Sunday, September 18, 2011

McKinsey and Company Report



I was re-reading the executive summary of the McKinsey Report for reference.  This study was done to find out why some schools succeed where others do not.  Specifically, they studied 20 of the world’s school systems, including ten of the top performers on the Programme for International Student Assessment (PISA) which tests student’s in math, reading and science aptitudes.

I mentioned some of the findings at our first staff meeting.  I would like to share some of their findings for your digestion.

FINDINGS

The experiences of these top school systems suggests three things that matter most: 1) getting the right people to become teachers, 2) developing them into effective instructors, 3) ensuring that the system is able to deliver the best possible instruction for every child.  This is irrespective of the culture in which they are applied as well.

Ontario and Alberta (Canada) students were in the top 10 with Australia, Belgium, Finland, Hong Kong, Japan, Netherlands, New Zealand, Singapore and South Korea.

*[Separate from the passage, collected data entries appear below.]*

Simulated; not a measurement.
{"formula": "Ba3ZrF10", "space_group": "Cmcm", "property": "Bader charges", "method": {"name": "r²SCAN, with Bader's analysis of the density", "program": "our DFT code", "known_error": "In our tests on over 100 crystals, our DFT code's and VASP's mean charges of an element differed by 0.01 e in the median, and by about 0.3 e at most, in perchlorates, where our DFT code's match a calculation with all the electrons."}, "notes": ["Sites are numbered by element in the order of the structure's list, and are given only where an element's atoms differ by 0.05 e or more.", "A Bader charge is not an oxidation state: in a salt it's usually smaller, and in an alloy it also counts how the atoms share the space.", "Our own script averages the atoms' charges, and gives any maximum of the density on a bond between two like atoms of a non-metal or metalloid to those atoms.", "The remaining notes are on the crystal's structure and ground state.", "The gap of a halide in r²SCAN is typically 25 to 35% too narrow, by our tests."], "structure": {"cell": {"a": 10.989, "b": 13.303, "c": 6.093}, "sites": [["Ba", "4c", 0, 0.1116, 0.25], ["Ba", "8g", 0.2139, 0.3882, 0.25], ["Zr", "4c", 0, 0.6795, 0.25], ["F", "8e", 0.1386, 0, 0], ["F", "8f", 0, 0.3979, 0.0404], ["F", "8g", 0.1628, 0.5955, 0.25], ["F", "16h", 0.1171, 0.2313, 0.5399]], "relaxed_in": "r²SCAN", "starting_structure": "a calculated one from the Materials Project"}, "values": {"mean_charges_e": {"Ba": 1.74, "Zr": 2.88, "F": -0.81}, "charges_of_unlike_sites_e": {"F1": -0.85, "F2": -0.78, "F3": -0.8, "F4": -0.82}, "mean_basin_volumes_Å3": {"Ba": 23.5, "Zr": 9.3, "F": 14.2}}, "ground_state": {"method": "r²SCAN", "program": "our DFT code", "energy_above_hull_meV_per_atom": 3, "magnetic_order": "none"}, "run_times": {"this_property": ["Our DFT code, r²SCAN single point with Bader charges (28 atoms, 90 k-points): 15 s on 16 vCPUs (AMD EPYC)."]}}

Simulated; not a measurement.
{"formula": "MnSbTe", "space_group": "P3m1", "property": "Bader charges", "method": {"name": "r²SCAN+rVV10, with Bader's analysis of the density", "program": "our DFT code", "known_error": "In our tests on over 100 crystals, our DFT code's and VASP's mean charges of an element differed by 0.01 e in the median, and by about 0.3 e at most, in perchlorates, where our DFT code's match a calculation with all the electrons."}, "notes": ["A Bader charge is not an oxidation state: in a salt it's usually smaller, and in an alloy it also counts how the atoms share the space.", "Our own script averages the atoms' charges, and gives any maximum of the density on a bond between two like atoms of a non-metal or metalloid to those atoms.", "Electrons between the atoms, as in an electride, count as an atom's unless the density has a maximum there.", "The values leave out spin–orbit coupling.", "The remaining notes are on the crystal's structure and ground state.", "r²SCAN+rVV10 can give a metal moments that are too large, or that the real one lacks, and can choose the wrong order.", "r²SCAN's large moments on Mn made several metals' volumes over 5% too large in our tests."], "values": {"mean_charges_e": {"Mn": 0.64, "Sb": -0.17, "Te": -0.47}, "mean_basin_volumes_Å3": {"Mn": 13.2, "Sb": 30.2, "Te": 31.8}}, "structure": {"cell": {"a": 3.956, "c": 5.545}, "sites": [["Mn", "1a", 0, 0, 0], ["Sb", "1b", "1/3", "2/3", 0.2626], ["Te", "1c", "2/3", "1/3", 0.7428]], "relaxed_in": "r²SCAN+rVV10", "starting_structure": "a calculated one from the Alexandria database"}, "ground_state": {"method": "r²SCAN+rVV10", "program": "our DFT code", "energy_above_hull_meV_per_atom": 198, "magnetic_order": "antiferromagnetic"}, "notes_on_the_results": {"notes": ["The remaining notes are on the crystal's structure and ground state.", "Another structure of this formula, one built by analogy with a form of FeSbTe, in space group P2_1/c, lies 75 meV per atom below the crystal."]}, "run_times": {"this_property": ["Our DFT code, r²SCAN+rVV10 single point with Bader charges (6 atoms, 845 k-points, spin-polarised): 42 s on 16 vCPUs (Intel Xeon)."]}}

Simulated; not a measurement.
{"formula": "SrMgSi", "space_group": "P6_3/mmc", "property": "refractive index and optical absorption", "method": {"name": "r²SCAN by independent particles, moved to HSE06's gap, without excitons, local fields, phonons or spin–orbit coupling", "program": "dft", "known_error": "In our tests on 54 crystals with direct gaps over 1.2 eV, it missed the refractive index measured below the gap by 3% on average, while Abbe numbers were about a quarter too high, and absorption near the edge was often only half the measured."}, "caution": "The crystal's structure or ground state is in some doubt; see the notes after the results.", "values": {"refractive_index_at_long_wavelengths": 3.98, "electronic_permittivity": 15.9, "refractive_index_at_589_nm": 3.44, "refractive_index_at_589_nm_by_polarisation": {"across c": 4.01, "along c": 2.39}, "birefringence_at_long_wavelengths": 0.413, "birefringence_at_589_nm": 1.619, "abbe_number": null, "onset_of_direct_absorption_at_1_per_μm_eV": 0.82, "onset_above_band_gap_eV": 0.56, "onset_of_direct_absorption_at_10_per_μm_eV": 1.44, "direct_absorption_at_589_nm_per_μm": 76, "efficiency_of_an_ideal_solar_cell_0.5_μm_thick_by_direct_absorption_percent": 2.5}, "structure": {"cell": {"a": 4.623, "c": 8.689}, "sites": [["Sr", "2a", 0, 0, 0], ["Mg", "2c", "1/3", "2/3", 0.25], ["Si", "2d", "1/3", "2/3", 0.75]], "relaxed_in": "r²SCAN", "starting_structure": "a calculated one from the Open Quantum Materials Database"}, "ground_state": {"method": "r²SCAN", "program": "dft", "energy_above_hull_meV_per_atom": 74, "magnetic_order": "none"}, "notes_on_the_results": {"notes": ["Every transition is moved up by 0.11 eV, which makes the least direct gap 0.81 eV, as in HSE06. The band gap in HSE06 is 0.27 eV, and without phonons nothing is absorbed between the two.", "The transition across r²SCAN's least direct gap, at Γ, is allowed: its Kane energy 2|p|²/m is 4.87 eV, as a mean over polarisations (0.00 across c and 15 along c).", "Some polarisation reaches 1 per μm at 0.81 eV, and at 1.38 eV all of them do, a spread of 0.57 eV. By axis, it is first reached at 1.38 eV across c and 0.81 eV along c.", "Up to 8 eV, the mean ε₂, smoothed by 0.1 eV, has a peak of 34 at 1.9 eV.", "Light of 589 nm lies above the direct gap, so the index there is the real part of a complex one, which we haven't tested and which can change fast with the wavelength. The mean index doesn't rise from 656 nm to 486, where it is 5.55 and 2.58, so it has no Abbe number.", "Sunlight (AM1.5G) offers 69.0 mA/cm² above the band gap of 0.27 eV, of which a film 500 nm thick on a mirror, with no reflection at its front, absorbs 53.1 by direct transitions. With only the radiative loss of a perfect absorber with that gap, a film's efficiency would be 2.5%.", "The onsets share the error of HSE06's gap. In our tests on 27 semiconductors to which it gave under 1 eV, HSE06 missed the measured gap by 0.2 eV on average.", "The remaining notes are on the crystal's structure and ground state.", "The crystal lies 74 meV per atom above another structure of this formula, one built by analogy with a form of BaMgSi, in space group P4/nmm.", "Another structure of this formula, one from the Materials Project in space group Pnma, lies 62 meV per atom below the crystal.", "In r²SCAN, a gap as narrow as this crystal's is often half the real one, or less."]}, "run_times": {"this_property": ["HSE06 single point with band energies, 2 runs (6 atoms, 108 k-points): 9 s (bands at 1 k-point) and 11 s (bands at 3 k-points) on 16 vCPUs (AMD EPYC).", "r²SCAN single point with independent-particle optics (6 atoms, 256 k-points, 64 bands, k·p interpolation between the k-points): 49 s on 4 vCPUs (Intel Xeon).", "r²SCAN single point with independent-particle optics (6 atoms, 256 k-points, 1 k-point for the optics, 20 empty bands): 10 s on 4 vCPUs (Intel Xeon).", "Together these used 9.3 vCPU-minutes."]}}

·        Reducing class size from 23 to 15 students improves the performance of an average student by 8 percentile points at best
·        A study in Dallas shows that the performance gap between students assigned three effective teachers in a row, and those assigned three ineffective teachers in a row was 49 percentile points
·        The only way to improve outcomes is to improve instruction through professional development
·        High performing school systems help teachers improve instruction, create awareness of weaknesses in their practice, provide them with a precise knowledge of best practice, and motivate them to make the necessary improvements i.e. mentoring, coaching, collaboration, principal’s as instructional leaders  
·        Being a teacher is about helping children to learn; being a principal is about helping adults to learn
·        The PISA scores of the top performing systems show a low correlation between outcomes and the home background of the individual student
·        All of the top-performing and rapidly improving systems have curriculum standards which set clear and high expectations for what students should achieve
·        All of the top-performing systems recognize that they cannot improve what they do not measure

Our school and system are in the intervention stage called great to excellent.

Great to excellent: the interventions of this stage move the locus of improvement from the center to the schools themselves; the focus is on introducing peer-based learning through schoolbased and system-wide interaction, as well as supporting system-sponsored innovation and experimentation

The McKinsey Report has been downloaded below for your reference.

http://ssomckinsey.darbyfilms.com/reports/schools/How-the-Worlds-Most-Improved-School-Systems-Keep-Getting-Better_Download-version_Final.pdf

Thank you for reading.  I am looking forward to your comments.